Had to restart it on Eru, because 31GiB resident memory was making the server crawl.
Firewalling temporarily disabled, because it's currently causing more trouble than what it is worth. sigh
A single thread in a release build can do ~4-5 blocks / sec on my development box. That's... piss poor.
On top of that, it slows down over time.
Hrm. The problem with batching is that I'd need to build separate commands for each set. So what if I made this simpler, and I'd only have two sets: one for IPv4 and one for IPv6 addresses.
No per-ruleset counters that way, but much simpler implementation.
Inserted 120k entries in about a minute, so about 2000 / second, with a batch size of 1000. Not bad. Not perfect, but not bad.
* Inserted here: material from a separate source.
HSE06 predicts that delafossite AgLuO₂ has a calculated least direct gap of 4.37 eV, a calculated band gap with spin-orbit coupling of 3.48 eV, a density of 8.26 g/cm³ and an energy above competing phases of -14 meV/atom.
r2SCAN predicts that the (010) facet of Y₃Ge₇ in Cmmm has a surface energy of 0.80 J/m².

Now to figure out how to make it timeout, so I don't have IPs stuck in the queue if I don't reach the batch limit.
Then clean up the code, and all that.
So... what if I had one thread to send tasks to, which collects them in a pair of HashSets. I can make these tokio tasks, so that I can have an interval ticking too.
When the hashsets reach their quota, or interval expires, this thread will construct an nft command, and send it over to another thread that talks with nftables.
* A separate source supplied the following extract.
Calculated properties

PBE predicts that a Te_{P} center in gallium monophosphide (substitution level 1/16) has a lattice parameter a of 5.560 angstrom, a doped-site bond distance d_avg, averaged over the 4 nearest neighbours of 2.692 angstrom and a lattice volume change on a per-atom basis of 3.248 %. r2SCAN+D3(BJ) gives MoSSe (Pnma, #62) a lattice parameter a of 12.82 angstrom, a unit cell dimension b of 3.233 angstrom, a lattice constant c of 5.591 angstrom, a crystal density of 5.931 g/cm^3, an average distance from each atom to its closest neighbor of 2.440 angstrom and an average interlayer spacing of 6.410 angstrom. PBE gives a Pb_{Bi} center (site 3 of 3) in platinum dibismuthide (P31m, #157) (x_Pb = 16.7%) a lattice parameter a of 6.721 angstrom, a lattice constant c of 6.235 angstrom, a doped-site bond distance d_avg, averaged over the 3 nearest neighbours of 2.927 angstrom and a lattice volume change on a per-atom basis of -0.056 %. r2SCAN predicts that D023 zirconium trialuminide (I4/mmm, #139) has a lattice parameter a of 3.997 angstrom and a lattice constant c of 17.22 angstrom. As measured, ZrAl3 (I4/mmm) has a = 4.01, c = 17.32 Å (tetragonal). r2SCAN gives a Ga_{Au} center in pyrite-type gold diantimonide (substitution level 1/8) a lattice parameter a of 6.739 angstrom, a doped-site bond distance d_avg, averaged over the 6 nearest neighbours of 2.829 angstrom and a lattice volume change on a per-atom basis of 0.409 %. PBE gives As substituting for Te (next to 4 Bi and 2 Sb) in BiSbTe3 (Immm) (16.7% As) a lattice parameter a of 4.290 angstrom, a unit cell dimension b of 6.361 angstrom, a lattice constant c of 24.02 angstrom, a doped-site bond distance d_avg, averaged over the 6 nearest neighbours of 3.121 angstrom and a lattice volume change on a per-atom basis of -1.186 %. PBEsol predicts that TaNb2CN2 (P-6m2, #187) has a lattice parameter a of 2.962 angstrom and a lattice constant c of 8.564 angstrom. PBE predicts that a Ta_{Mo} center in WMo2Si6 (C222, #21) (x_Ta = 12.5%) has a lattice parameter a of 4.635 angstrom, a unit cell dimension b of 8.031 angstrom, a lattice constant c of 6.604 angstrom, a doped-site bond distance d_avg, averaged over the 10 nearest neighbours of 2.652 angstrom and a lattice volume change on a per-atom basis of 0.663 %. PBE gives ordered Hf0.5Ti0.5S2 (Pc, #7) a lattice parameter a of 6.032 angstrom, a unit cell dimension b of 6.187 angstrom, a lattice constant c of 6.290 angstrom, a crystal density of 5.088 g/cm^3, an average distance from each atom to its closest neighbor of 2.457 angstrom and a conventional unit-cell parameter β of 99.67 °. r2SCAN predicts that a Fe_{Ti} center (site 1 of 4) in Hf2Ti4C3N3 (Cm, #8) (x_Fe = 12.5%) has a lattice parameter a of 15.96 angstrom, a unit cell dimension b of 3.105 angstrom, a lattice constant c of 5.380 angstrom, a doped-site bond distance d_avg, averaged over the 6 nearest neighbours of 2.164 angstrom and a lattice volume change on a per-atom basis of -1.219 %. PBE predicts that CdHgSeTe (P3m1) has a lattice parameter a of 4.545 angstrom, a lattice constant c of 7.446 angstrom, a crystal density of 6.478 g/cm^3, an average distance from each atom to its closest neighbor of 2.750 angstrom and a shortest nearest-neighbor distance of 2.716 angstrom. PBE+D3(BJ) predicts that Cl substituting for S (site 1 of 3) in Zr2S3Se (P3m1) (1 in 12) has a lattice parameter a of 3.642 angstrom, a lattice constant c of 11.64 angstrom, a doped-site bond distance d_avg, averaged over the 3 nearest neighbours of 2.671 angstrom and a lattice volume change on a per-atom basis of -0.104 %. PBEsol gives an Au_{Mg} center (site 3 of 5) in Mg5ZnO6 (Amm2, #38) (substitution level 1/20) a lattice parameter a of 4.217 angstrom, a unit cell dimension b of 3.517 angstrom, a lattice constant c of 18.28 angstrom, a doped-site bond distance d_avg, averaged over the 5 nearest neighbours of 2.236 angstrom and a lattice volume change on a per-atom basis of 1.648 %. PBE predicts that a Be_{Al} center (next to 4 As) in Al3As2Sb (P3m1, #156) (x_Be = 3.7%) has a lattice parameter a of 4.139 angstrom, a lattice constant c of 10.26 angstrom, a doped-site bond distance d_avg, averaged over the 4 nearest neighbours of 2.351 angstrom and a lattice volume change on a per-atom basis of -1.222 %. rev-vdW-DF2 predicts that ZrTaTe4 (P-3m1, #164) has a lattice parameter a of 3.791 angstrom and a lattice constant c of 13.51 angstrom. PBEsol gives In2Al3P5 (Imm2) a lattice parameter a of 3.977 angstrom, a unit cell dimension b of 19.92 angstrom, a lattice constant c of 5.620 angstrom, a crystal density of 3.471 g/cm^3, an average distance from each atom to its closest neighbor of 2.395 angstrom and a mean bond length at the P site for 4-fold coordination of 2.439 angstrom.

The advantage of this architecture is that I can later turn the nftables thread into a threadpool.
Current downside: no per-ruleset chains or sets. Not sure how I will ferry the table name over, either.
This will break the firewall API on the Roto side (unless I keep it the same, but ignore some params).
For #iocaine 3.4, I think I'm just gonna ignore the table & set name, and use hard-coded ones. Not very nice, but that's a simple to implement and API-compatible way.
Will fix it in 4.0. That'll restore configurable table name, but the per-ruleset sets and chains will be gone (from the API too).
@petko It's mostly parsing. I don't directly talk to netlink, I talk to libnftables, which turns a string into... something, and then sends that to netlink.
There's quite a bit of work involved in that process that has nothing to do with nftables.
I could make it a lot faster if I talked directly to netlink, but the Rust support for that is limited. So: compromises had to be made.
The fault lies not in nft or libnftables, but in the way I use them.